- _What you have to do_:
Find the lines below holding the word "neutral" and copy each of them.

[[ Data excerpts open ]]

Relaxed structures: Ta4NbV3C4

One point defect at a time was put into Ta4NbV3C4: C vacancy (next to 3 Nb and 3 Ta); Ta vacancy (site 3 of 4); C interstitial. The perfect cell has 48 atoms. Its lattice was held, and the atoms relaxed.

Ta4NbV3C4 (P3m1), relaxed in r2SCAN:
{"group": "P3m1", "cell": {"a": 3.046, "c": 19.123}, "sites": [["C", "1b", "1/3", "2/3", 0.2538], ["C", "1b", "1/3", "2/3", 0.516], ["C", "1b", "1/3", "2/3", 0.7444], ["C", "1b", "1/3", "2/3", 0.9899], ["Nb", "1a", 0, 0, 0.1864], ["Ta", "1a", 0, 0, 0.4484], ["Ta", "1a", 0, 0, 0.9232], ["Ta", "1c", "2/3", "1/3", 0.0566], ["Ta", "1c", "2/3", "1/3", 0.3198], ["V", "1a", 0, 0, 0.6882], ["V", "1c", "2/3", "1/3", 0.5721], ["V", "1c", "2/3", "1/3", 0.8013]]}

Ta4NbV3C4 (P3m1), relaxed in PBEsol:
{"group": "P3m1", "cell": {"a": 3.029, "c": 19.027}, "sites": [["C", "1c", "2/3", "1/3", 0.0102], ["C", "1c", "2/3", "1/3", 0.2556], ["C", "1c", "2/3", "1/3", 0.4838], ["C", "1c", "2/3", "1/3", 0.7465], ["Nb", "1a", 0, 0, 0.8135], ["Ta", "1a", 0, 0, 0.0768], ["Ta", "1a", 0, 0, 0.5513], ["Ta", "1b", "1/3", "2/3", 0.6804], ["Ta", "1b", "1/3", "2/3", 0.9435], ["V", "1a", 0, 0, 0.3116], ["V", "1b", "1/3", "2/3", 0.1991], ["V", "1b", "1/3", "2/3", 0.4279]]}

Ta4NbV3C4 (P3m1), relaxed in r2SCAN+SOC:
{"group": "P3m1", "cell": {"a": 3.045, "c": 19.112}, "sites": [["C", "1b", "1/3", "2/3", 0.2538], ["C", "1b", "1/3", "2/3", 0.516], ["C", "1b", "1/3", "2/3", 0.7445], ["C", "1b", "1/3", "2/3", 0.9898], ["Nb", "1a", 0, 0, 0.1863], ["Ta", "1a", 0, 0, 0.4484], ["Ta", "1a", 0, 0, 0.9232], ["Ta", "1c", "2/3", "1/3", 0.0565], ["Ta", "1c", "2/3", "1/3", 0.3197], ["V", "1a", 0, 0, 0.6882], ["V", "1c", "2/3", "1/3", 0.5722], ["V", "1c", "2/3", "1/3", 0.8013]]}

A neutral C vacancy (next to 3 Nb and 3 Ta) in Ta4NbV3C4 (P3m1), 48-atom cell, relaxed in r2SCAN:
{"group": "P3m1", "cell": {"a": 6.092, "c": 19.123}, "sites": [["C", "1a", 0, 0, 0.5158], ["C", "1a", 0, 0, 0.7444], ["C", "1a", 0, 0, 0.9898], ["C", "3d", 0.0002, 0.5001, 0.5162], ["C", "3d", 0.5, 0, 0.2539], ["C", "3d", 0.5, 0.0001, 0.7444], ["C", "3d", 0.5003, 0.0005, 0.9898], ["Nb", "1b", "1/3", "2/3", 0.1874], ["Nb", "3d", 0.335, 0.1675, 0.1855], ["Ta", "1b", "1/3", "2/3", 0.4487], ["Ta", "1b", "1/3", "2/3", 0.9233], ["Ta", "1c", "2/3", "1/3", 0.0564], ["Ta", "1c", "2/3", "1/3", 0.3189], ["Ta", "3d", 0.167, 0.3341, 0.0566], ["Ta", "3d", 0.1671, 0.3343, 0.3206], ["Ta", "3d", 0.3334, 0.1667, 0.9231], ["Ta", "3d", 0.3343, 0.1672, 0.4484], ["V", "1b", "1/3", "2/3", 0.688], ["V", "1c", "2/3", "1/3", 0.5722], ["V", "1c", "2/3", "1/3", 0.8014], ["V", "3d", 0.1665, 0.333, 0.8013], ["V", "3d", 0.1667, 0.3334, 0.5723], ["V", "3d", 0.333, 0.1665, 0.6882]]}

A neutral C vacancy (next to 3 Nb and 3 Ta) in Ta4NbV3C4 (P3m1), 48-atom cell, relaxed in PBEsol:
{"group": "P3m1", "cell": {"a": 6.059, "c": 19.027}, "sites": [["C", "1a", 0, 0, 0.516], ["C", "1a", 0, 0, 0.7444], ["C", "1a", 0, 0, 0.9898], ["C", "3d", 0.0005, 0.5003, 0.5164], ["C", "3d", 0.5, 0, 0.2536], ["C", "3d", 0.5, 0, 0.7443], ["C", "3d", 0.5004, 0.0007, 0.9899], ["Nb", "1b", "1/3", "2/3", 0.1876], ["Nb", "3d", 0.3344, 0.1672, 0.1857], ["Ta", "1b", "1/3", "2/3", 0.4487], ["Ta", "1b", "1/3", "2/3", 0.9234], ["Ta", "1c", "2/3", "1/3", 0.0566], ["Ta", "1c", "2/3", "1/3", 0.3187], ["Ta", "3d", 0.1667, 0.3335, 0.3204], ["Ta", "3d", 0.167, 0.334, 0.0566], ["Ta", "3d", 0.3334, 0.1667, 0.9231], ["Ta", "3d", 0.3341, 0.1671, 0.4486], ["V", "1b", "1/3", "2/3", 0.6882], ["V", "1c", "2/3", "1/3", 0.572], ["V", "1c", "2/3", "1/3", 0.8009], ["V", "3d", 0.1666, 0.3331, 0.8009], ["V", "3d", 0.1667, 0.3334, 0.5722], ["V", "3d", 0.333, 0.1665, 0.6883]]}

A neutral C vacancy (next to 3 Nb and 3 Ta) in Ta4NbV3C4 (P3m1), 48-atom cell, relaxed in r2SCAN+SOC:
{"group": "P3m1", "cell": {"a": 6.091, "c": 19.112}, "sites": [["C", "1a", 0, 0, 0.5157], ["C", "1a", 0, 0, 0.7445], ["C", "1a", 0, 0, 0.9899], ["C", "3d", 0.0003, 0.5001, 0.5161], ["C", "3d", 0.5, 0.0001, 0.2539], ["C", "3d", 0.5001, 0.0001, 0.7445], ["C", "3d", 0.5003, 0.0006, 0.9898], ["Nb", "1b", "1/3", "2/3", 0.1874], ["Nb", "3d", 0.3346, 0.1673, 0.1855], ["Ta", "1b", "1/3", "2/3", 0.4484], ["Ta", "1b", "1/3", "2/3", 0.9233], ["Ta", "1c", "2/3", "1/3", 0.0566], ["Ta", "1c", "2/3", "1/3", 0.3189], ["Ta", "3d", 0.167, 0.334, 0.0565], ["Ta", "3d", 0.1671, 0.3342, 0.3205], ["Ta", "3d", 0.3334, 0.1667, 0.9232], ["Ta", "3d", 0.3342, 0.1671, 0.4483], ["V", "1b", "1/3", "2/3", 0.688], ["V", "1c", "2/3", "1/3", 0.5722], ["V", "1c", "2/3", "1/3", 0.8015], ["V", "3d", 0.1665, 0.3331, 0.8013], ["V", "3d", 0.1667, 0.3333, 0.5722], ["V", "3d", 0.3331, 0.1666, 0.6882]]}

A neutral Ta vacancy (site 3 of 4) in Ta4NbV3C4 (P3m1), 48-atom cell, relaxed in r2SCAN:
{"group": "P3m1", "cell": {"a": 6.092, "c": 19.123}, "sites": [["C", "1c", "2/3", "1/3", 0.2558], ["C", "1c", "2/3", "1/3", 0.5143], ["C", "1c", "2/3", "1/3", 0.744], ["C", "1c", "2/3", "1/3", 0.99], ["C", "3d", 0.1666, 0.3333, 0.99], ["C", "3d", 0.1668, 0.3336, 0.7439], ["C", "3d", 0.1673, 0.3345, 0.254], ["C", "3d", 0.1713, 0.3425, 0.5168], ["Nb", "1a", 0, 0, 0.1862], ["Nb", "3d", 0.5002, 0.0004, 0.1873], ["Ta", "1a", 0, 0, 0.9233], ["Ta", "1b", "1/3", "2/3", 0.0569], ["Ta", "1b", "1/3", "2/3", 0.3215], ["Ta", "3d", 0.0043, 0.5021, 0.4489], ["Ta", "3d", 0.3279, 0.1639, 0.3206], ["Ta", "3d", 0.3336, 0.1668, 0.0568], ["Ta", "3d", 0.5, 0.0001, 0.9233], ["V", "1a", 0, 0, 0.6878], ["V", "1b", "1/3", "2/3", 0.5762], ["V", "1b", "1/3", "2/3", 0.801], ["V", "3d", 0.0016, 0.5008, 0.6875], ["V", "3d", 0.3239, 0.1619, 0.5681], ["V", "3d", 0.3333, 0.1667, 0.8009]]}

A neutral Ta vacancy (site 3 of 4) in Ta4NbV3C4 (P3m1), 48-atom cell, relaxed in PBEsol:
{"group": "P3m1", "cell": {"a": 6.059, "c": 19.027}, "sites": [["C", "1c", "2/3", "1/3", 0.2556], ["C", "1c", "2/3", "1/3", 0.5148], ["C", "1c", "2/3", "1/3", 0.7439], ["C", "1c", "2/3", "1/3", 0.9899], ["C", "3d", 0.1666, 0.3332, 0.9899], ["C", "3d", 0.1669, 0.3337, 0.7438], ["C", "3d", 0.167, 0.334, 0.2539], ["C", "3d", 0.1707, 0.3415, 0.5168], ["Nb", "1a", 0, 0, 0.1866], ["Nb", "3d", 0.5003, 0.0006, 0.1876], ["Ta", "1a", 0, 0, 0.9233], ["Ta", "1b", "1/3", "2/3", 0.0567], ["Ta", "1b", "1/3", "2/3", 0.321], ["Ta", "3d", 0.0046, 0.5023, 0.4494], ["Ta", "3d", 0.3287, 0.1643, 0.3205], ["Ta", "3d", 0.3335, 0.1668, 0.0567], ["Ta", "3d", 0.5, 0, 0.9231], ["V", "1a", 0, 0, 0.6883], ["V", "1b", "1/3", "2/3", 0.5764], ["V", "1b", "1/3", "2/3", 0.8002], ["V", "3d", 0.0016, 0.5008, 0.6877], ["V", "3d", 0.3243, 0.1621, 0.5685], ["V", "3d", 0.3333, 0.1666, 0.8003]]}

A neutral Ta vacancy (site 3 of 4) in Ta4NbV3C4 (P3m1), 48-atom cell, relaxed in r2SCAN+SOC:
{"group": "P3m1", "cell": {"a": 6.091, "c": 19.112}, "sites": [["C", "1c", "2/3", "1/3", 0.2559], ["C", "1c", "2/3", "1/3", 0.5143], ["C", "1c", "2/3", "1/3", 0.744], ["C", "1c", "2/3", "1/3", 0.99], ["C", "3d", 0.1666, 0.3333, 0.99], ["C", "3d", 0.1667, 0.3335, 0.7439], ["C", "3d", 0.1671, 0.3342, 0.254], ["C", "3d", 0.1713, 0.3426, 0.5168], ["Nb", "1a", 0, 0, 0.1862], ["Nb", "3d", 0.5002, 0.0004, 0.1874], ["Ta", "1a", 0, 0, 0.9234], ["Ta", "1b", "1/3", "2/3", 0.0567], ["Ta", "1b", "1/3", "2/3", 0.3215], ["Ta", "3d", 0.0042, 0.5021, 0.4489], ["Ta", "3d", 0.3286, 0.1643, 0.3204], ["Ta", "3d", 0.3335, 0.1667, 0.0568], ["Ta", "3d", 0.5, 0, 0.9234], ["V", "1a", 0, 0, 0.6877], ["V", "1b", "1/3", "2/3", 0.5762], ["V", "1b", "1/3", "2/3", 0.8009], ["V", "3d", 0.0015, 0.5007, 0.6875], ["V", "3d", 0.3238, 0.1619, 0.5681], ["V", "3d", 0.3332, 0.1666, 0.8009]]}

A neutral C interstitial in Ta4NbV3C4 (P3m1), 48-atom cell, relaxed in r2SCAN:
{"group": "P3m1", "cell": {"a": 6.092, "c": 19.123}, "sites": [["C", "1a", 0, 0, 0.2532], ["C", "1a", 0, 0, 0.5144], ["C", "1a", 0, 0, 0.7337], ["C", "1a", 0, 0, 0.8556], ["C", "1a", 0, 0, 0.9951], ["C", "3d", 0.0001, 0.5, 0.2533], ["C", "3d", 0.0021, 0.5011, 0.9903], ["C", "3d", 0.5001, 0.0002, 0.5142], ["C", "3d", 0.5019, 0.0037, 0.7425], ["Nb", "1b", "1/3", "2/3", 0.1858], ["Nb", "3d", 0.3337, 0.1669, 0.1861], ["Ta", "1b", "1/3", "2/3", 0.4471], ["Ta", "1b", "1/3", "2/3", 0.9226], ["Ta", "1c", "2/3", "1/3", 0.0556], ["Ta", "1c", "2/3", "1/3", 0.3193], ["Ta", "3d", 0.1665, 0.333, 0.319], ["Ta", "3d", 0.1677, 0.3354, 0.0573], ["Ta", "3d", 0.3292, 0.1646, 0.9242], ["Ta", "3d", 0.333, 0.1665, 0.4469], ["V", "1b", "1/3", "2/3", 0.687], ["V", "1c", "2/3", "1/3", 0.5695], ["V", "1c", "2/3", "1/3", 0.8008], ["V", "3d", 0.1632, 0.3264, 0.7977], ["V", "3d", 0.1673, 0.3346, 0.5703], ["V", "3d", 0.3364, 0.1682, 0.6854]]}

A neutral C interstitial in Ta4NbV3C4 (P3m1), 48-atom cell, relaxed in PBEsol:
{"group": "P3m1", "cell": {"a": 6.059, "c": 19.027}, "sites": [["C", "1a", 0, 0, 0.253], ["C", "1a", 0, 0, 0.5148], ["C", "1a", 0, 0, 0.7341], ["C", "1a", 0, 0, 0.8555], ["C", "1a", 0, 0, 0.9946], ["C", "3d", 0, 0.5, 0.2531], ["C", "3d", 0.0025, 0.5013, 0.9901], ["C", "3d", 0.5, 0.0001, 0.5145], ["C", "3d", 0.5017, 0.0035, 0.7424], ["Nb", "1b", "1/3", "2/3", 0.186], ["Nb", "3d", 0.3335, 0.1668, 0.1863], ["Ta", "1b", "1/3", "2/3", 0.4475], ["Ta", "1b", "1/3", "2/3", 0.9224], ["Ta", "1c", "2/3", "1/3", 0.0552], ["Ta", "1c", "2/3", "1/3", 0.319], ["Ta", "3d", 0.1666, 0.3331, 0.3189], ["Ta", "3d", 0.1678, 0.3355, 0.0571], ["Ta", "3d", 0.3294, 0.1647, 0.9242], ["Ta", "3d", 0.333, 0.1665, 0.4474], ["V", "1b", "1/3", "2/3", 0.6874], ["V", "1c", "2/3", "1/3", 0.5696], ["V", "1c", "2/3", "1/3", 0.8003], ["V", "3d", 0.1631, 0.3263, 0.7973], ["V", "3d", 0.1672, 0.3344, 0.5703], ["V", "3d", 0.3371, 0.1686, 0.6855]]}

A neutral C interstitial in Ta4NbV3C4 (P3m1), 48-atom cell, relaxed in r2SCAN+SOC:
{"group": "P3m1", "cell": {"a": 6.091, "c": 19.112}, "sites": [["C", "1a", 0, 0, 0.2531], ["C", "1a", 0, 0, 0.5145], ["C", "1a", 0, 0, 0.7338], ["C", "1a", 0, 0, 0.8556], ["C", "1a", 0, 0, 0.9951], ["C", "3d", 0.0002, 0.5001, 0.2533], ["C", "3d", 0.0021, 0.501, 0.9903], ["C", "3d", 0.5002, 0.0003, 0.5141], ["C", "3d", 0.5019, 0.0038, 0.7425], ["Nb", "1b", "1/3", "2/3", 0.186], ["Nb", "3d", 0.3338, 0.1669, 0.186], ["Ta", "1b", "1/3", "2/3", 0.447], ["Ta", "1b", "1/3", "2/3", 0.9227], ["Ta", "1c", "2/3", "1/3", 0.0557], ["Ta", "1c", "2/3", "1/3", 0.3192], ["Ta", "3d", 0.1665, 0.3329, 0.319], ["Ta", "3d", 0.1677, 0.3353, 0.0573], ["Ta", "3d", 0.3293, 0.1646, 0.9242], ["Ta", "3d", 0.3329, 0.1664, 0.4468], ["V", "1b", "1/3", "2/3", 0.687], ["V", "1c", "2/3", "1/3", 0.5693], ["V", "1c", "2/3", "1/3", 0.8009], ["V", "3d", 0.1632, 0.3263, 0.7978], ["V", "3d", 0.1675, 0.335, 0.5703], ["V", "3d", 0.3366, 0.1683, 0.6854]]}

[[ Data excerpts closed ]]

- _Answer section_:
A neutral C vacancy (next to 3 Nb and 3 Ta) in Ta4NbV3C4 (P3m1), 48-atom cell, relaxed in r2SCAN:
A neutral C vacancy (next to 3 Nb and 3 Ta) in Ta4NbV3C4 (P3m1), 48-atom cell, relaxed in PBEsol:
A neutral C vacancy (next to 3 Nb and 3 Ta) in Ta4NbV3C4 (P3m1), 48-atom cell, relaxed in r2SCAN+SOC:
A neutral Ta vacancy (site 3 of 4) in Ta4NbV3C4 (P3m1), 48-atom cell, relaxed in r2SCAN:
A neutral Ta vacancy (site 3 of 4) in Ta4NbV3C4 (P3m1), 48-atom cell, relaxed in PBEsol:
A neutral Ta vacancy (site 3 of 4) in Ta4NbV3C4 (P3m1), 48-atom cell, relaxed in r2SCAN+SOC:
A neutral C interstitial in Ta4NbV3C4 (P3m1), 48-atom cell, relaxed in r2SCAN:
A neutral C interstitial in Ta4NbV3C4 (P3m1), 48-atom cell, relaxed in PBEsol:
A neutral C interstitial in Ta4NbV3C4 (P3m1), 48-atom cell, relaxed in r2SCAN+SOC:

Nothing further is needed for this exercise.